The controlled freewheel module 110 is connected in parallel across the discharge contactor 160 for regulating the precharge current in the precharge circuit. The controlled freewheel module 110 comprises an inductor 111 and a switching element for controlling the turning on or off of the controlled freewheel module 110 by its turning on or off.

In some embodiments, the switching elements include a first N-channel enhancement MOS transistor 112, a second N-channel enhancement MOS transistor 113, a third N-channel enhancement MOS transistor 114, and a fourth N-channel enhancement MOS transistor 115. Specifically, the D-pole pin of the first N-channel enhancement MOS transistor 112 is connected to the battery pack, the S-pole pin is connected to the inductor 111, and the G-pole pin is connected to the MCU controller 150. The D-pole pin of the second N-channel enhancement MOS transistor 113 is connected to the load capacitor in the load subsystem 170, the S-pole pin is connected to the inductor 111, and the G-pole pin is connected to the MCU controller 150. The D-pole pin of the third N-channel enhancement MOS transistor 114 is connected to the inductor 111, the S-pole pin is grounded, and the G-pole pin is connected to the MCU controller 150. The D-pole pin of the fourth N-channel enhancement MOS transistor 115 is connected to the inductor 111, the S-pole pin is grounded, and the G-pole pin is connected to the MCU controller 150.

It should be noted that, there is a diode between the S pole and the D pole of the N-channel enhancement type MOS transistor, and the S pole is connected to the positive pole of the diode, and the D pole is connected to the negative pole of the diode, so when the N-channel enhancement type MOS transistor is in the off state, current can also flow from the S pole to the D pole of the N-channel enhancement type MOS transistor.

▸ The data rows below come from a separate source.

{"compound": "SnSSe", "space_group": "P-3m1", "method": "optB88-vdW", "V/N [Å^3/atom]": 25.4}
{"compound": "4H-SiC", "space_group": "P63mc", "system": "+1.6% uniaxial strain along [1-100]", "method": "MACE-MPA-0 (machine-learned potential)", "V/N [Å^3/atom]": 10.7, "lab value": "unstrained SiC (24-layer polytype, R3m): volume 10.37 Å³/atom (diffraction)"}
{"compound": "niobium ruthenium oxide (NbRuO4)", "space_group": "Cmmm", "system": "+1% isotropic strain within the (010) plane", "method": "DFT (r2SCAN)", "V/N [Å^3/atom]": 11.4}
{"compound": "LiCo2Ga3O8", "space_group": "Pmna", "method": "PBE+U", "V/N [Å^3/atom]": 9.7}
{"compound": "W3MoS6Se2", "space_group": "Imm2", "system": "-2% isotropic strain within the (010) plane", "method": "DFT (LDA)", "V/N [Å^3/atom]": 17.1}
{"compound": "AlB2N3", "space_group": "Cmcm", "method": "DFT (LDA)", "V/N [Å^3/atom]": 9.0}
{"compound": "gold", "space_group": "Im-3m", "method": "DFT (PBE)", "V/N [Å^3/atom]": 18.0, "lab value": "Au (Fm-3m): volume 16.88 Å³/atom (293 K, diffraction)"}
{"compound": "tin magnesium titanium telluride (SnMgTiTe4)", "space_group": "R3m", "method": "rVV10", "V/N [Å^3/atom]": 30.5}
{"compound": "Pb3STe2", "space_group": "I4/mmm", "method": "DFT (PBE)", "V/N [Å^3/atom]": 32.6}
{"compound": "Ti-Rh-Al compound TiRhAl2", "space_group": "R-3m", "method": "PET-OMat-S (machine-learned potential)", "V/N [Å^3/atom]": 15.5}
{"compound": "Ge2SiN4", "space_group": "Pm", "system": "+1% isotropic strain within the (001) plane", "method": "SevenNet-l3i5+D3(BJ) (machine-learned potential)", "V/N [Å^3/atom]": 11.9}
{"compound": "Ge3Si", "space_group": "P3m1", "method": "PET-OMAD-S (machine-learned potential)", "V/N [Å^3/atom]": 22.0}
{"compound": "Rb2TeBrF6", "space_group": "Fm-3m", "method": "SevenNet-0 (machine-learned potential)", "V/N [Å^3/atom]": 24.3}
{"compound": "Zr4TaC5", "space_group": "I4/mmm", "system": "-1.6% uniaxial strain along [100]", "method": "SevenNet-0 (machine-learned potential)", "V/N [Å^3/atom]": 12.6}
{"compound": "ScInGa2O6", "space_group": "Cm", "system": "-1% biaxial strain in the (001) plane", "method": "SevenNet-0+D3(BJ) (machine-learned potential)", "V/N [Å^3/atom]": 12.0}
{"compound": "CrTiNbN3", "space_group": "P-3m1", "system": "+1.2% uniaxial strain along [0001]", "method": "PET-OMat-S (machine-learned potential)", "V/N [Å^3/atom]": 9.8}
{"compound": "Pd", "space_group": "Fm-3m", "method": "DFT (PBEsol)", "V/N [Å^3/atom]": 14.5, "lab value": "volume 14.75 Å³/atom (diffraction)"}
{"compound": "ordered MoS0.25Se1.75", "space_group": "P3m1", "system": "+0.5% isotropic strain within the (0001) plane", "method": "PBE+D3(BJ)", "V/N [Å^3/atom]": 19.5}
{"compound": "silver gold telluride (AgAuTe)", "space_group": "Cmcm", "system": "-1.5% strain applied along the [001] axis", "method": "PET-OMat-S+D3(BJ) (machine-learned potential)", "remark": "doubtful: it relaxed to a cell whose proportions differ from the given one's by over 8%", "V/N [Å^3/atom]": 23.7}
{"compound": "ScAlNb2O8", "space_group": "C222", "system": "+3.6% biaxial strain in the (010) plane", "method": "PET-OMat-S (machine-learned potential)", "V/N [Å^3/atom]": 13.1}
{"compound": "Ca2HfZrO6", "space_group": "P4/mmm", "method": "MACE-MPA-0 (machine-learned potential)", "V/N [Å^3/atom]": 14.1}
{"compound": "potassium gold gallium hydride (K2AuGaH6)", "space_group": "Fm-3m", "system": "under an applied pressure of 3 GPa", "method": "DFT (PBE)", "V/N [Å^3/atom]": 11.6}
{"compound": "indium lithium oxide (InLiO)", "space_group": "C2/m", "system": "under an applied pressure of 4 GPa", "method": "PET-OMat-S (machine-learned potential)", "V/N [Å^3/atom]": 15.7}
{"compound": "GeZn2O3", "space_group": "P6_3mc", "method": "DFT (PBEsol)", "V/N [Å^3/atom]": 13.1}
{"compound": "Ga4NPAs2", "space_group": "I-4", "method": "PBE+D4", "V/N [Å^3/atom]": 18.8}
{"compound": "ordered Ge0.875Si0.125", "space_group": "P3m1", "method": "GFN1-xTB (tight binding)", "V/N [Å^3/atom]": 24.0}
{"compound": "titanium niobium nitride (TiNbN2)", "space_group": "C2/m", "method": "AM05", "V/N [Å^3/atom]": 9.9}
{"compound": "yttrium niobium selenide (YNbSe4)", "space_group": "Cmc2_1", "system": "under an applied pressure of 1.5 GPa", "method": "PET-OMat-S (machine-learned potential)", "V/N [Å^3/atom]": 24.7}
{"compound": "strontium hafnium titanium oxide (Sr2HfTiO6)", "space_group": "I4/m", "system": "-1% isotropic strain within the (001) plane", "method": "DFT (PBEsol)", "V/N [Å^3/atom]": 12.5}
{"compound": "ScB2P3", "space_group": "Cmcm", "method": "rev-vdW-DF2", "V/N [Å^3/atom]": 15.0}
{"compound": "BaSc2TiO6", "space_group": "R32", "system": "at 5 GPa", "method": "DFT (PBE)", "V/N [Å^3/atom]": 12.9}
{"compound": "SnGeSi4", "space_group": "Cm", "system": "+0.8% strain applied along the [100] axis", "method": "DFT (r2SCAN)", "V/N [Å^3/atom]": 24.6}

In some embodiments, the current collection module 120 includes a current sensor 121, one end of the current sensor 121 is connected to the battery pack, and the other end is connected to the MCU controller 150. When the precharge circuit is turned on, the current sensor 121 may detect the precharge current in the precharge circuit in real time and output the real-time current value to the MCU controller.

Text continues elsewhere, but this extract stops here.